Step-by-step explanation:

Previous concepts  

A confidence interval is "a range of values that’s likely to include a population value with a certain degree of confidence. It is often expressed a % whereby a population means lies between an upper and lower interval".  

The margin of error is the range of values below and above the sample statistic in a confidence interval.  

Normal distribution, is a "probability distribution that is symmetric about the mean, showing that data near the mean are more frequent in occurrence than data far from the mean".  

$\bar X=145$ represent the sample mean  

$\mu$ population mean (variable of interest)  

$\sigma=35$ represent the population standard deviation  

n=25 represent the sample size  

a) For this case the best point of estimate for the population mean is the sample mean:

$\hat \mu = \bar X = 145$

b) Calculate the confidence interval

The confidence interval for the mean is given by the following formula:  

$\bar X \pm z_{\alpha/2}\frac{\sigma}{\sqrt{n}}$ (1)  

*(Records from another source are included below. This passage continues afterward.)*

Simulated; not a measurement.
{"formula": "AgGaSe2", "space_group": "I-42d", "property": "surface energy and band edges", "of": {"face": "(1 0 1)", "terminations": ["Ag, with Se at 0.66 Å beneath it as cut", "Se, with Ga at 0.49 Å beneath it as cut"]}, "method": {"name": "r²SCAN on a slab, with HSE06 for the band edges that are marked so", "program": "dft", "known_error": "In our tests on ten faces, ionisation energies were on average 0.4 eV off in HSE06 and 0.8 in r²SCAN, and up to 1.1 and 1.7 too low (MgO), and seven faces' affinities 0.3 and 0.4 eV off on average, and up to 0.9 and 1.2; the surface energy is untested."}, "notes": ["The cut breaks 8.0 Ag–Se (2.65 Å) and 2.7 Ga–Se (2.42 Å) bonds per nm², for the two new faces together.", "The slab's two sides differ, so its energy and stress are their means, and any pair of numbers is in the order of the terminations.", "The slab is bare and stoichiometric. A learned potential (PET-OMat) chose its cut and starting positions, from which r²SCAN relaxed it, with its middle held. A reconstruction may have been missed.", "The remaining notes are on the crystal's structure and ground state.", "r²SCAN puts Cu's and Ag's filled d levels too high, so such a compound's gap is typically 0.6 to 1.1 eV too narrow, and can close."], "caution": "Some of these results are doubtful; see the notes after them.", "values": {"mean_surface_energy_J_per_m2": 0.36, "ionisation_energy_eV": [5.46, 5.71], "electron_affinity_eV": [4.62, 4.87], "ionisation_energy_hse06_eV": [5.81, 6.08], "electron_affinity_hse06_eV": [4.4, 4.68], "mean_tensile_surface_stress_averaged_over_directions_N_per_m": 0.0, "outer_atoms_move_out_from_slab_middle_A": [{"Ag": -0.92}, {"Se": -0.1}]}, "structure": {"cell": {"a": 6.016, "c": 10.995}, "sites": [["Ag", "4a", 0, 0, 0], ["Ga", "4b", 0, 0, 0.5], ["Se", "8d", 0.2823, 0.25, 0.125]], "relaxed_in": "r²SCAN", "starting_structure": "a measured one from the Crystallography Open Database", "slab": {"atoms": 32, "thickness_A": 21.1, "surface_cell": {"a": 6.02, "b": 6.95, "gamma": 115.6}}}, "ground_state": {"method": "r²SCAN", "program": "dft", "energy_above_hull_meV_per_atom": 0, "magnetic_order": "none"}, "notes_on_the_results": {"notes": ["Relaxing forms new Ag–Ag bonds of 2.87 Å.", "It moves Ag atoms by up to 1.1 Å, so the values are of a face that has rearranged, and may no longer end as it was cut."]}, "run_times": {"this_property": ["The learned potential PET-OMat, first guess at the structure, which DFT may not use (8 atoms): 9 s on 4 vCPUs (AMD EPYC).", "The learned potential PET-OMat, screening and relaxations of candidate slabs, 3 runs (at most 128 atoms): from 45 s (1 face) to 5.0 min (13 faces) on 16 vCPUs, summing to 7.1 min.", "r²SCAN relaxation in a fixed cell, 6 runs (cell with vacuum): from 1.9 min (24 atoms, 16 k-points, 3 steps) to 12 min (72 atoms, 8 k-points, 4 steps) on 16 vCPUs, summing to 33 min.", "r²SCAN single point, 8 runs (cell with vacuum): from 32 s (24 atoms, 25 k-points) to 5.8 min (72 atoms, 10 k-points) on 16 vCPUs, summing to 15 min.", "r²SCAN single point, 5 runs: from 23 s (8 atoms, 175 k-points) to 2.2 min (24 atoms, 9 k-points, cell with vacuum) on 4 vCPUs (AMD EPYC), summing to 5.5 min.", "r²SCAN single point with band energies, 3 runs (cell with vacuum): from 90 s (32 atoms, 25 k-points, bands at 20 k-points) to 12 min (72 atoms, 10 k-points, bands at 14 k-points) on 16 vCPUs (AMD EPYC), summing to 21 min.", "r²SCAN single point with band energies, 2 runs (8 atoms, bands at 1 k-point): 8 s (75 k-points) and 10 s (5×5×5 k-mesh) on 4 vCPUs (AMD EPYC).", "HSE06 single point with band energies (8 atoms, 75 k-points, bands at 2 k-points): 69 s on 16 vCPUs (AMD EPYC).", "HSE06 single point, 2 runs (24 atoms, 9 k-points, cell with vacuum): 4.0 to 5.1 min each on 16 vCPUs (AMD EPYC).", "HSE06 single point (48 atoms, 3 k-points, cell with vacuum): 13 min on 32 vCPUs (AMD EPYC).", "Together these used 30 vCPU-hours.", "These runs were for 3 cuts of its faces together."]}}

H200.", "r²SCAN relaxation and single point, in our DFT code, 8 runs (174 to 175 atoms): 12 to 26 s each on one H200.", "single points in HSE06, DD-PBE0, HISS, with the search for lower states, in our DFT code, 20 runs (174 to 175 atoms): 40 to 71 s each on one H200.", "HSE06 relaxation and single point, in our DFT code, 8 runs (174 to 175 atoms): 22 to 34 s each on one H200.", "single points in r²SCAN, HSE06, DD-PBE0, HISS, with the search for lower states, in our DFT code (174 atoms): 137 s on one H200.", "single points in HSE06, with the search for lower states, in our DFT code (174 atoms): 41 s on one H200.", "the whole cell's rough r²SCAN force constants, by finite differences, in our DFT code, 17 runs (175 atoms): 136 to 193 s each on one H200.", "r²SCAN saddle search and single point, in our DFT code, 12 runs (175 atoms): 14 to 24 s each on one H200.", "HSE06 saddle search and single point, in our DFT code, 12 runs (175 atoms): 34 to 53 s each on one H200.", "the molecule H₂ in each method, in our DFT code (2 atoms): 136 s on one H200.", "r²SCAN force constants by finite differences, in our DFT code, 7 runs (175 atoms): 11 to 23 s each on one H200.", "rough r²SCAN relaxations of a search, in our DFT code, 103 runs (174 to 175 atoms): 173 to 3,129 s each on 4 vCPUs (AMD EPYC, Intel Xeon).", "r²SCAN relaxation and single point, in our DFT code, 5 runs (174 to 175 atoms): 247 to 402 s each on 8 vCPUs (AMD EPYC, Intel Xeon).", "single points in HSE06, DD-PBE0, HISS, with the search for lower states, in our DFT code (175 atoms): 788 s on 16 vCPUs (AMD EPYC).", "HSE06 relaxation and single point, in our DFT code, 3 runs (175 atoms): 27 to 42 s each on one H100.", "r²SCAN force constants by finite differences, in our DFT code, 3 runs (175 atoms): 470 to 831 s each on 8 vCPUs (AMD EPYC, Intel Xeon).", "single points in HSE06, DD-PBE0, HISS, with the search for lower states, in our DFT code, 2 runs (175 atoms): 44 to 65 s each on one H100."]}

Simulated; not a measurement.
{"formula": "InVO4", "space_group": "Cmcm", "property": "the elastic constants, and the bulk, shear and Young's moduli", "method": {"name": "small strains, starting from the crystal as relaxed in LDA", "program": "our DFT code", "run_in": "LDA", "as_run": ["Our DFT code strained the relaxed crystal, in LDA."], "by_quantity": ["bulk modulus: LDA, Hill's mean"], "in_general": "The cell is strained slightly along each independent direction, its atoms are relaxed, and the elastic constants are read from the stresses, in the ground state's own method and magnetic order. The moduli are Hill's means for a dense polycrystal at 0 K. They say how a perfect crystal gives at first, and nothing of when it yields or breaks. Our DFT code, VASP or ABINIT gives the forces and stresses, and our own scripts fit the constants to them. Outside our DFT code they also relax the atoms, and they correct VASP's stress for its cutoff."}, "notes": ["Our DFT code strained the relaxed crystal, in LDA."], "structure": {"cell": {"a": 5.688, "b": 8.412, "c": 6.563}, "sites": [["In", "4a", 0, 0, 0], ["V", "4c", 0, 0.3614, 0.25], ["O", "8f", 0, 0.2488, 0.0441], ["O", "8g", 0.2426, 0.9772, 0.25]], "relaxed_in": "LDA", "starting_structure": "a measured one from the Crystallography Open Database"}, "values": {"bulk_modulus_in_GPa": 86, "shear_modulus_in_GPa": 44, "Young's_modulus_in_GPa": 112}, "notes_on_the_results": {"notes": ["Elastic constants in GPa (atoms relaxed under strains of about 1%, x along a and y in the plane of a and b): C₁₁ = 214, C₁₂ = 69.5, C₁₃ = 81.6, C₂₂ = 98.0, C₂₃ = 39.7, C₃₃ = 154, C₄₄ = 46.8, C₅₅ = 51.4, C₆₆ = 34.7.", "A polycrystal, by Hill's mean: bulk modulus 86.1 GPa, shear modulus 43.5 GPa, Young's modulus 112 GPa, Poisson's ratio 0.28."]}, "run_times": {"this_calculation": ["Our DFT code, LDA relaxation in a fixed cell for the elastic constants, 3 runs (12 atoms, 128 k-points): from 8 s (6 steps) to 15 s (5 steps) on 16 vCPUs, summing to 32 s.", "Our DFT code, LDA relaxation in a fixed cell for the elastic constants, 4 runs (12 atoms, 128 k-points): from 20 s (2 steps) to 37 s (6 steps) on 4 vCPUs (Intel Xeon), summing to 2.1 min.", "Together these used 17 vCPU-minutes."]}}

Since the confidence is 0.90 or 90%, the value of $\alpha=0.1$ and $\alpha/2 =0.05$, and we can use excel, a calculator or a table to find the critical value. The excel command would be: "=-NORM.INV(0.05,0,1)".And we see that $z_{\alpha/2}=1.64$

Now we have everything in order to replace into formula (1):  

$145-1.64\frac{35}{\sqrt{25}}=133.52$  

$145+1.64\frac{35}{\sqrt{25}}=156.48$  

So on this case the 90% confidence interval would be given by (133.52;156.48)